Dig Infinity! is an immersive theatrical presentation celebrating and exploring the legacy of Lord Buckley.

Dig Infinity! received its first full productions at the 2014 Planet Connections Theatre Festivity and garnered three of the fest’s top honors: Outstanding Production of an Adaptation, Outstanding Lead Actor (Oliver Trager) and Outstanding Supporting Actor (Russell Jordan).

Lord Buckley (1906-1960) was a visionary American humorist, storyteller, porto-rapper and hipster saint best known for transforming Bible stories, Shakespeare soliloquies, myth, legend and history into one-of-a-kind beat monologues combining black street argot and the King’s English into a jazzy patois and worldview that anticipated psychedelia and rap by decades. “Jonah & The Whale,” “The Hip Gahn,” “Scrooge,” “Hipsters, Flipsters & Finger-Poppin’ Daddies,” and “The Nazz” are just a few of his hallmark monologues that are the stuff of bohemian fable.

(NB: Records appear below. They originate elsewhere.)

Simulation summary

orthorhombic Sc-Ni-Zn compound Sc2Ni2Zn(010) (Immm, No. 71), 7.7 Å thick | r2SCAN+rVV10 | electronic density of states near the Fermi level (within about 0.2 eV): 0.878 states/eV per atom
tetragonal tantalum aluminum silicide Ta4AlSi (P4/mcc, No. 124), molybdenum at the tantalum position, 1 out of 16 | HSE06 hybrid DFT | electronic density of states near the Fermi level (within about 0.4 eV): 0.452 states/eV per atom
orthorhombic FrHPo(010) (Amm2, No. 38), 6.2 Å thick | HISS | EA: 1.8 eV
tetragonal W-Ni-Zn compound WNi12Zn3 (P4/mmm, No. 123) | DFT (PBEsol) | C13: 177.9 GPa | C33: 277.0 GPa | C44: 135.5 GPa | largest on-site spin moment: 0.409 μ_B | Hill-averaged Poisson ratio: 0.309
monoclinic SrInClBr2 (P2_1/m, No. 11) | r2SCAN meta-GGA (remark: doubtful) | mh* (harmonic average over directions): 4.844 mₑ
hexagonal Sr2Zn2Sb2O (P6_3/mmc, No. 194) | HSE06 hybrid DFT | calculated max. energy gap near EF: 1.136 eV | calculated ε(lowest unoccupied) − ε(highest occupied): 1.136 eV
tetragonal Ti-Ru-Zn compound Ti3RuZn2 (P4/mmm, No. 123) | MACE-MPA-0 (machine-learned potential) | C44: 82.11 GPa | Hill-averaged Poisson ratio: 0.295 | longitudinal wave speed cL in a polycrystal: 5.667 km s⁻¹ | transverse acoustic velocity vT in polycrystalline form: 3.058 km s⁻¹ | Debye temperature from elastic wave velocities: 410.2 K
tetragonal Ti2MnPt2PdAl2 (P-4m2, No. 115), neutral platinum vacancy (next to 4 Al, 4 Pd and 4 Ti), 32 atoms per supercell, pure elements as reference | GAM (remark: doubtful: it includes the strain energy of another functional's geometry) | ΔEf: 3.2 eV
Sr2Ni3, (100) film, about 8 Å thick, with Eu for the outermost Sr | HSE06 hybrid DFT (remark: doubtful: the cells may be in different spin or electronic states, so their differences needn't come from the stated change) | E_vac − EF: 2.7 eV
tetragonal Sm-Cu-Sn compound SmCu2Sn2(100) (P4/nmm, No. 129), 6.6 Å thick | DFT (PBEsol) | surface energy γ: 1.0 J m-2
Ti4CoAg (P4/mmm) | DFT (PBEsol) | C13: 113.6 GPa | C33: 180.8 GPa | C44: 81.42 GPa | largest on-site spin moment: 0.454 μ_B | Hill-averaged Poisson ratio: 0.307 | longitudinal wave speed cL in a polycrystal: 5.850 km s⁻¹
tetragonal Rh-Sn compound Rh8Sn(110) (I4/mmm, No. 139), 11.5 Å thick | LDA (VWN) | calculated Eg: 0.0 eV
cubic Ba-Au-Ga compound BaAuGa (P2_13, No. 198), neutral barium vacancy, 24 atoms/cell | optB88-vdW | electronic density of states near the Fermi level (within about 0.4 eV): 0.502 states/eV per atom
tetragonal SrCaB4C4 (I422, No. 97) | DFT (PBEsol) | longitudinal wave speed cL in a polycrystal: 9.004 km s⁻¹ | transverse acoustic velocity vT in polycrystalline form: 5.421 km s⁻¹ | Debye temperature from elastic wave velocities: 801.4 K
orthorhombic rubidium barium bromide RbBaBr3(100) (Pmmn, No. 59), 4.9 Å thick | HSE12s | VBM depth below vacuum: 7.3 eV
tetragonal Mg-Ag-In compound Mg2Ag2In(100) (P4/mbm, No. 127), 11.3 Å thick | HISS | calculated Eg: 0.0 eV
Ti4NbVSi4 (P4/m) | revTPSS (remark: doubtful: it includes the strain energy of another functional's geometry) | heat of formation: -0.8 eV per atom
tetragonal Ti-Co-Al compound TiCo2Al2 (I4/mmm, No. 139), lead at the aluminum position, 1 out of 10 | AM05 (remark: doubtful: it includes the strain energy of another functional's geometry) | ΔE_sub: 2.1 eV
tetragonal Ti-Mo-Pd compound Ti2MoPd (P4/mmm, No. 123), hafnium at the molybdenum position, 1 out of 8 | DFT (PBEsol) | ΔE_sub: 0.8 eV
trigonal sodium tin fluoride Na2SnF6 (P-31m, No. 162), mercury at the sodium position, 1 out of 6 | MS-B86bl | net μ_spin per cell: 0.998 μ_B | largest on-site spin moment: 0.473 μ_B
monoclinic Zn2Ge2Sb3P (C2, No. 5) | r2SCAN meta-GGA | ρ_calc: 5.355 g cm⁻³ | mean nearest-neighbour distance: 2.468 Å | a: 13.12 Å | b-axis length: 5.972 Å | unit-cell parameter c: 5.930 Å | conventional unit cell angle β: 116.2 degrees
orthorhombic hafnium zirconium nickel germanide HfZrNi2Ge2 (Pmn2_1, No. 31) | r2SCAN meta-GGA | heat of formation: -0.8 eV per atom
tetragonal radium magnesium fluoride Ra2MgF6 (I4/mmm, No. 139), neutral fluorine vacancy (2-fold site), 45 atoms/cell | r2SCAN meta-GGA | net μ_spin per cell: 1 μ_B | largest on-site spin moment: 0.017 μ_B
rhombohedral potassium scandium chloride K3ScCl6 (R-3, No. 148), titanium at the scandium position, 1 out of 4 | DFT-LDA | net μ_spin per cell: 1 μ_B | largest on-site spin moment: 0.898 μ_B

In a surreal radio station on the midnight after his death, Lord Buckley spins out his life story to a DJ named Orpheus while demonstrating his unique stylized material. As the two talk—a dialogue interspersed with multiple flashbacks to various points in Lord Buckley’s life—the conversation shifts into a discussion about the importance of truth and art, a topic which includes a trip to Hades and a cameo by God himself as it becomes increasingly apparent that Lord Buckley is bargaining for his very soul.

Lord Buckley’s life and art remain so resonantly timely and why each new generation seems to rediscover and revere his legacy are the ways in which it confronts and comments on controversial components of contemporary American life: religion, language, art, sex, drugs, and, most saliently, race.

Yet despite being a secret subterranean hero to the likes of Bob Dylan, the Beatles, Grateful Dead, Robin Williams, Bill T. Jones, Ken Kesey, Joni Mitchell, Tom Waits, George Carlin, Whoopi Goldberg, James Taylor, Roseanne, Jimmy Buffett, Joan Baez, Julie Taymor and scores of others, Buckley’s achievement has remained tragically overlooked.